Shirley Sherrod, the USDA's Georgia State Director of Rural Development, speaking at an NAACP Freedom Fund banquet in Douglas, Ga., on March 27, 2010. YouTube

A high-ranking black employee of the U.S. Department of Agriculture has resigned after remarks she made about race were distributed by conservative web sites and aired on Fox News.

A video clip of Shirley Sherrod, the USDA's Georgia State Director of Rural Development, was circulated by conservative blogger Andrew Breitbart and his site, biggovernment.com, in which Sherrod talked of withholding help to a white man facing the loss of his family farm.

Agriculture Secretary Tom Vilsack released a statement Tuesday saying he had accepted Sherrod's resignation, and added that the department has no tolerance for discrimination.

The remarks was purportedly from a speech Sherrod gave at an NAACP Freedom Fund Banquet on March 27, 2010, in Douglas, Ga. The video clip has inflamed innumerable conservative bloggers and has lit up YouTube.

The news came a week after the NAACP and the Tea Party movement each became embroiled in accusations of racism and bigotry within the other group, and after a high-ranking Tea Party spokesperson was expelled by other movement officials after he published a blog about slavery that was deemed racist.
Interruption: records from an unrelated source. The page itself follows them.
| Crystal | System | Method | Solution energy E_sol (elemental solute reference) [eV] |
|---|---|---|---|
| alpha-tantalum | dilute Ag impurity | ML-DFT-r2SCAN | 1.00 |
## Cr2AsP3Se12 (R3), at 300 K
ML-r2SCAN+rVV10 results
isotopically pure lattice thermal conductivity: 1.30 W/(m K)

## KRhS2 (R-3m), at 300 K
ML-r2SCAN+rVV10 results
isotopically pure lattice thermal conductivity: 12.0 W/(m K)

## CaBe2As2 (I4/mmm), at 300 K
ML-r2SCAN+rVV10 results
isotopically pure lattice thermal conductivity: 8.0 W/(m K)

## BiMg2SbI4 (P2/m), temperature: 300
ML-r2SCAN+rVV10 results
mean lattice thermal conductivity with one isotope of each element at 300 K by the Boltzmann equation in r2SCAN: 1.40 W/(m K)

Task: estimate the ML-r²SCAN result for amorphous As70Sc30 oxide (remark: a learned potential made the glass).
Answer: energy of formation -2.34 eV atom⁻¹

Q: What does ML-r²SCAN give for amorphous Sc55Ti27Si18 oxide (remark: a learned potential made the glass)?
A: The energy of formation is -3.29 eV atom⁻¹.

Task: estimate the ML-r²SCAN result for 36.9Al2O3·51.1SiO2·5Y2O3·7.1SrO glass (remark: a learned potential made the glass).
Answer: energy of formation -3.12 eV atom⁻¹

Q: What does ML-r²SCAN give for Si0.81Ta0.19O1.912N0.122 glass (remark: a learned potential made the glass)?
A: The energy of formation is -2.77 eV atom⁻¹.

Task: estimate the ML-r²SCAN+D3 result for Ga18Ge29S53 glass (remark: a learned potential made the glass).
Answer: energy of formation -0.37 eV atom⁻¹

Q: What does ML-r²SCAN give for (TiO2)0.86(SiO2)0.14 glass (remark: a learned potential made the glass)?
A: The energy of formation is -2.79 eV atom⁻¹.

Task: estimate the ML-r²SCAN result for Ge0.59Y0.36Ti0.05O1.108N0.475 glass (remark: a learned potential made the glass).
Answer: energy of formation -2.22 eV atom⁻¹

Task: estimate the ML-r²SCAN result for amorphous Se53Y24Sr23 oxynitride with 31% N (remark: a learned potential made the glass).
Answer: energy of formation -1.97 eV atom⁻¹

Task: estimate the ML-r²SCAN result for 51.1SiO2·40.2TiO2·8.7La2O3 glass (remark: a learned potential made the glass).
Answer: energy of formation -3.10 eV atom⁻¹

Task: estimate the ML-r²SCAN+D3 result for Ge18Sb3Se79 glass (remark: a learned potential made the glass).
Answer: energy of formation -0.08 eV atom⁻¹

Task: estimate the ML-r²SCAN result for amorphous Al52Si37La11 oxide (remark: a learned potential made the glass).
Answer: energy of formation -3.12 eV atom⁻¹

Q: What does ML-r²SCAN give for Si0.47Sr0.41Ta0.12O1.414N0.157 glass (remark: a learned potential made the glass)?
A: The energy of formation is -2.93 eV atom⁻¹.

Task: estimate the ML-r²SCAN result for amorphous Al53Si47 oxynitride with 32% N (remark: a learned potential made the glass).
Answer: energy of formation -2.35 eV atom⁻¹

Q: What does ML-r²SCAN+D3 give for Ga11Si5Te84 glass (remark: a learned potential made the glass)?
A: The energy of formation is 0.00 eV atom⁻¹.

Q: What does ML-r²SCAN+D3 give for Ge4Sb23Te9Se64 glass (remark: a learned potential made the glass)?
A: The energy of formation is -0.08 eV atom⁻¹.

Q: What does ML-r²SCAN+D3 give for amorphous Si11Ge2Se53S34 (remark: a learned potential made the glass)?
A: The energy of formation is -0.11 eV atom⁻¹.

K2Zn2AsP in P-6m2 by ML-r2SCAN+rVV10 -> electron effective mass along the c axis 0.3 mₑ
Sr5Er8Zn4O21 in P1 by ML-DFT (r2SCAN) -> electron effective mass along the c axis 0.5 mₑ
BaCs<sub>3</sub>Ga<sub>2</sub>O<sub>8</sub>Pa in P-3 by ML-DFT (r2SCAN) -> electron effective mass along the c axis 14 mₑ
weberite-type O<sub>7</sub>TaY<sub>3</sub> in C222<sub>1</sub> by ML-DFT (r2SCAN) -> electron effective mass along the c axis 0.8 mₑ
Se<sub>4</sub>Sr<sub>2</sub>Zr in Pbam by ML-r2SCAN+rVV10 -> electron effective mass along the c axis 0.5 mₑ
CrPtPaO6 in P-31c by ML-r2SCAN+U -> electron effective mass along the c axis 3 mₑ
Li5SbSe4Cl2 in Amm2 by ML-DFT (r2SCAN) -> electron effective mass along the c axis 1.5 mₑ
AlF<sub>6</sub>MgTl in P312 by ML-r2SCAN+U -> electron effective mass along the c axis 0.9 mₑ
NiO<sub>8</sub>Pt<sub>3</sub>Zn in I4mm by ML-r2SCAN+U -> electron effective mass along the c axis 1.5 mₑ
Mg<sub>3</sub>SrTe<sub>4</sub> in P6<sub>3</sub>/mmc by ML-r2SCAN+rVV10 -> electron effective mass along the c axis 0.6 mₑ
MgTe<sub>2</sub>Zn in P3 by ML-r2SCAN+rVV10 -> electron effective mass along the c axis 0.18 mₑ
Cs6Rb6SrH14 in R-3c by ML-r2SCAN+rVV10 -> electron effective mass along the c axis 0.6 mₑ
Bi3NbO7 in C2221 by ML-DFT (r2SCAN) -> electron effective mass along the c axis 0.6 mₑ
Rb2N2Te in R-3m by ML-r2SCAN+rVV10 -> electron effective mass along the c axis 2.1 mₑ
F<sub>2</sub>O<sub>2</sub>SnZn in Pmma by ML-r2SCAN+U -> electron effective mass along the c axis 0.3 mₑ
CsMgP in P4/nmm by ML-r2SCAN+rVV10 -> electron effective mass along the c axis 0.8 mₑ
B<sub>2</sub>Ba<sub>3</sub>O<sub>8</sub>Ti in Pmc2<sub>1</sub> by ML-DFT (r2SCAN) -> electron effective mass along the c axis 6 mₑ
BaSe<sub>12</sub>Si<sub>6</sub>Sr<sub>2</sub> in P-62c by ML-r2SCAN+rVV10 -> electron effective mass along the c axis 0.6 mₑ
BaMnSe<sub>4</sub>Sn<sub>2</sub> in Cmcm by ML-r2SCAN+rVV10 -> electron effective mass along the c axis 0.7 mₑ
Mg2P2Te6 in R-3 by ML-r2SCAN+rVV10 -> electron effective mass along the c axis 1.8 mₑ
SrCaPBr in R3m by ML-r2SCAN+rVV10 -> electron effective mass along the c axis 0.5 mₑ
Cl<sub>10</sub>CsSc<sub>3</sub> in Pmma by ML-DFT (r2SCAN) -> electron effective mass along the c axis 7 mₑ
bismuth niobate in I-4 by ML-r2SCAN+rVV10 -> electron effective mass along the c axis 1.7 mₑ
ZnSe2O6Cl2 in P-3 by ML-r2SCAN+rVV10 -> electron effective mass along the c axis 1.6 mₑ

In a statement released Monday, NAACP President Benjamin Jealous said that the organization concurred with Vilsack accepting Sherrod's resignation, adding, "Racism is about the abuse of power. Sherrod had it in her position at USDA. According to her remarks, she mistreated a white farmer in need of assistance because of his race."

But in an interview with the Atlanta Journal Constitution, Sherrod said the clip doesn't tell the whole story. And indeed, it is a story that pre-dates her tenure at the USDA by more than two decades.

Sherrod is a graduate of Albany State University in Albany, Ga., with a masters degree in Community Development from Antioch University in Ohio. Beginning in 1985 she served as Director of the Georgia State Office for the Federation of Southern Cooperatives/Land Assistance Fund, which works to help family farmers retain and develop their property.

Last July Vilsack appointed her to head the USDA's Rural Development office in Georgia.

In the video clip (which you can watch at left), Sherrod is heard telling a story about a white man who came to her for help:

"The first time I was faced with having to help a white farmer save his farm, he took a long time talking, but he was trying to show me he was superior to me. I know what he was doing. But he had come to me for help.

"What he didn't know while he was taking all that time trying to show me he was superior to me was, I was trying to decide just how much help I was going to give him. I was struggling with the fact that so many black people had lost their farm land, and here I was faced with having to help a white person save their land. So I didn't give him the full force of what I could do. I did enough, so that when he - I assumed the Department of Agriculture had sent him to me, either that or the Georgia Department of Agriculture, and he needed to go back and report that I did try to help him.

"So I took him to a white lawyer that had attended some of the training that we had provided because Chapter 12 bankruptcy had just been enacted for the family farm. So I figured if I take him to one of them, that his own kind would take care of him.

"That's when it was revealed to me that it's about poor versus those who have. It's not so much about white -- It IS about white and black, because I took him to one of his own . . . "

The clip ends just as Sherrod has begun talking about a realization that it is class -- not race -- that is the issue, which is ironic given how Sherrod's critics are trying to take her remarks to prove racism exists.

What's more, Sherrod told the Journal-Constitution, the encounter she's relating occurred 24 years ago, long before she was a government employee. [Indeed, Chapter 12 bankruptcy, which she says in the video had just been enacted, was instituted for family farmers in 1986.]

Sherrod also told the paper that the video except did not include the full story of her relationship with the farmer, working with him for two years to help his fight off foreclosure and keep his land, and even becoming friends with him and his wife.

"And I went on to work with many more white farmers," she said. "The story helped me realize that race is not the issue, it's about the people who have and the people who don't. When I speak to groups, I try to speak about getting beyond the issue of race."

Sherrod told the paper the USDA forced her out of her position because "They were just looking at what the Tea Party and what Fox said, and thought it was too (politically) dangerous for them."

The Journal-Constitution, the Huffington Post and other media outlets have called for a release of the complete tape, in order to better judge the context of Sherrod's remarks. There is more recording available, as Breitbart has managed to release a second clip in which Sherrod discusses the paucity of black employees in government positions relating to agriculture.

Sherrod suggests it would be a good career move, even in hard economic times: "You've heard of a lot of lay-offs. Have you heard of anybody in the federal government losing their job?"